:: Text ::
Also, in the post-9/11 era, fire stations have become increasingly more important as critical public infrastructure. Fire
stations must not only serve day-to-day service needs, they must survive major disasters and serve as a community center to
assist in acute needs as well as long term recovery centers. These capital needs can no longer be supported by volunteer
fundraisers.
12. Will this CSA fund all the Fire Department’s financial needs?
No. Through a State-ofthe-Fire-Department presentation to the Board of Supervisors in mid-2007 the Fire Chief identified four
major areas in need of financial enhancement. Associated with that presentation was a 15-year Capital Improvement Plan (CIP)
that summarized those needs and estimated a cost. In 2007 dollars, the CIP estimated the need for $13.3 million worth of
purchases and fire station improvements. The CSA will fund replacement of some fire engines and water tenders as well as a
small portion of fire station upgrade or replacement. However, additional funds will be required to meet the long-term capital
improvement needs of the fire department. As proposed, the 218 Election and CSA will provide approximately $7.9 million over
15 years.
13. Where will the balance of the required funding come from?
The Board of Supervisors, CAO, and Fire Chief are working diligently to identify additional funding sources. During the
2007/08 Budget year MCFD qualified for over $1.5 million in grant funding including one new fire engine and replacement of
vital self-contained breathing air equipment. In addition, other sources such as Federal Title III funds, Master Tobacco
Settlement funds, and General Fund sources are under consideration. However, in order to maintain a viable emergency response
system over the next 15 years, it will take a concerted effort on everyone’s part to adequately fund the CIP.
14. What role will volunteer responders play in providing emergency service over the next fifteen years?
:::
List every dollar amount given in the text on fire department funding, in order of appearance.
:: Supplied material ::
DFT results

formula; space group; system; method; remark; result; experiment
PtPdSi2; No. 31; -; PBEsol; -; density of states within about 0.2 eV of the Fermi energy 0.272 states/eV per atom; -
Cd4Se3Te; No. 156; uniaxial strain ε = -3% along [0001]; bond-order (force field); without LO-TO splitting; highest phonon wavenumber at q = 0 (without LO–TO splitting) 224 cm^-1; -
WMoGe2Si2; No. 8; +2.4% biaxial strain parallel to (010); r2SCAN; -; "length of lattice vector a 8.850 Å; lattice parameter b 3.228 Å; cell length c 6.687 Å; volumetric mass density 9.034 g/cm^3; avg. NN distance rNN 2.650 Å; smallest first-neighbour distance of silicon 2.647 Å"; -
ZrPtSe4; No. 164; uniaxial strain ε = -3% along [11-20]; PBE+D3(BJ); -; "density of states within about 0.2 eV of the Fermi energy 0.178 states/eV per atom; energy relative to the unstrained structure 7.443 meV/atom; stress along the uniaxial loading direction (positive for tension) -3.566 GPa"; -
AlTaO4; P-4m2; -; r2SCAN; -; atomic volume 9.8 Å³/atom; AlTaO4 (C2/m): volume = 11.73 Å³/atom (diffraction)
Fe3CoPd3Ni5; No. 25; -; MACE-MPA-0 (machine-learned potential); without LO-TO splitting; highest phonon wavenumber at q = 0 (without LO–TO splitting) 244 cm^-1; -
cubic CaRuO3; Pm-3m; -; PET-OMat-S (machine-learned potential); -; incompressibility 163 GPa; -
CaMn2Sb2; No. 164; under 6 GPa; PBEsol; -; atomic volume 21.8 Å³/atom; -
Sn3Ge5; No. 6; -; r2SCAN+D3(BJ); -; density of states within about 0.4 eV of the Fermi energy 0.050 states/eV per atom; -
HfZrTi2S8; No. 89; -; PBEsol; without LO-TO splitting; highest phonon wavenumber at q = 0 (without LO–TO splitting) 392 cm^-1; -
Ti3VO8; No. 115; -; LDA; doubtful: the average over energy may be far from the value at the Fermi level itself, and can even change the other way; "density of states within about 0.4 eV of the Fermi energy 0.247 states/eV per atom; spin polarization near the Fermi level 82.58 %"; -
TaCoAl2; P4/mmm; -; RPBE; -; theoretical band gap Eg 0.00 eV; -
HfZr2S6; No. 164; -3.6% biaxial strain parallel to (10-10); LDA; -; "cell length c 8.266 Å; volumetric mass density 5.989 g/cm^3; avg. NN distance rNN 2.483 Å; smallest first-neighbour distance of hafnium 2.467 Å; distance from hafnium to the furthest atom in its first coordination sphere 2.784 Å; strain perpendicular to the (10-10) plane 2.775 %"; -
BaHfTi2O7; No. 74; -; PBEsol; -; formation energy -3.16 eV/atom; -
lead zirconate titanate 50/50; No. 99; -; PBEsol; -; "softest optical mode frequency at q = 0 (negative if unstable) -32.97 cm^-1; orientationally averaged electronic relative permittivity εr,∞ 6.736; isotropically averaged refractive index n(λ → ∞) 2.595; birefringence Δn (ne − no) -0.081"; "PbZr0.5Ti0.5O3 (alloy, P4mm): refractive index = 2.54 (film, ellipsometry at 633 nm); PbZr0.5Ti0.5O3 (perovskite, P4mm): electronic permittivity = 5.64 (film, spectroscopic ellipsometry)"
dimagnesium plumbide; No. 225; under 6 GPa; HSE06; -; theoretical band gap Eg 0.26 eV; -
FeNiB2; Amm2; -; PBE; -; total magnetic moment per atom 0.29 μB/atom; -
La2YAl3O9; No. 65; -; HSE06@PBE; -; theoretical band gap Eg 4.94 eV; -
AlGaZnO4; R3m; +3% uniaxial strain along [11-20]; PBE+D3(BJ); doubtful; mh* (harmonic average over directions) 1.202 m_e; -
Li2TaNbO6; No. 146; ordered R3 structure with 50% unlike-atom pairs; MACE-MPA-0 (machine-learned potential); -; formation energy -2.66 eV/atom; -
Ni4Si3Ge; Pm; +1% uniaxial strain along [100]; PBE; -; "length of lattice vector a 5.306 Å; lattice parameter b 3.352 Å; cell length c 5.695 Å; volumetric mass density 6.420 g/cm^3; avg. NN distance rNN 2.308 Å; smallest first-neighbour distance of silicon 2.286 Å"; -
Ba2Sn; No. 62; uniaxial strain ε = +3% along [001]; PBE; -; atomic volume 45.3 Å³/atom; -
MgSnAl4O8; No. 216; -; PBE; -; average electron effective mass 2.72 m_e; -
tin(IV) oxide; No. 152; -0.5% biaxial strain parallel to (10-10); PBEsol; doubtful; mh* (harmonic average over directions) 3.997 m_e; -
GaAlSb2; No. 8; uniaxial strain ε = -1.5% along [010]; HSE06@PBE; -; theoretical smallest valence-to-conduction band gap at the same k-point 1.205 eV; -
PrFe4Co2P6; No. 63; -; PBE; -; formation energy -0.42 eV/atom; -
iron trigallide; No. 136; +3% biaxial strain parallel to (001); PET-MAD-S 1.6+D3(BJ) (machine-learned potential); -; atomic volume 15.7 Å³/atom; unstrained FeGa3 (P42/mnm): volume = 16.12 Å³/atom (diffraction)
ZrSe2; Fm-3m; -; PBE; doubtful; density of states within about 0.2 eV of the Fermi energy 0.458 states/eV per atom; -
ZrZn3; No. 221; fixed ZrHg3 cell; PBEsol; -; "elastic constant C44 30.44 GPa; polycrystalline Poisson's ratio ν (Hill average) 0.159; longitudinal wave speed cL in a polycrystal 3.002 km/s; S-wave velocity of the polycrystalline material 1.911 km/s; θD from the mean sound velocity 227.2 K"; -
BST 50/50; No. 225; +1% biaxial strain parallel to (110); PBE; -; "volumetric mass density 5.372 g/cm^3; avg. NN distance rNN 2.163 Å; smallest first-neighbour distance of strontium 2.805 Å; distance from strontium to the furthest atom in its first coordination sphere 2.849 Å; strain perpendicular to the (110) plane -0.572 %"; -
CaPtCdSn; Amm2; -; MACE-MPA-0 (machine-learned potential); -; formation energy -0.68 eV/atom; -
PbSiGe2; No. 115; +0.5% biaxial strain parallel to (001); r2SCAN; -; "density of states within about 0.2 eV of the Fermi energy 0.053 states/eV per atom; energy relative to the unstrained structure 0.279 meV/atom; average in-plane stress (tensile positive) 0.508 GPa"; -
:::
**Task result**.
$13.3 million
$7.9 million
$1.5 million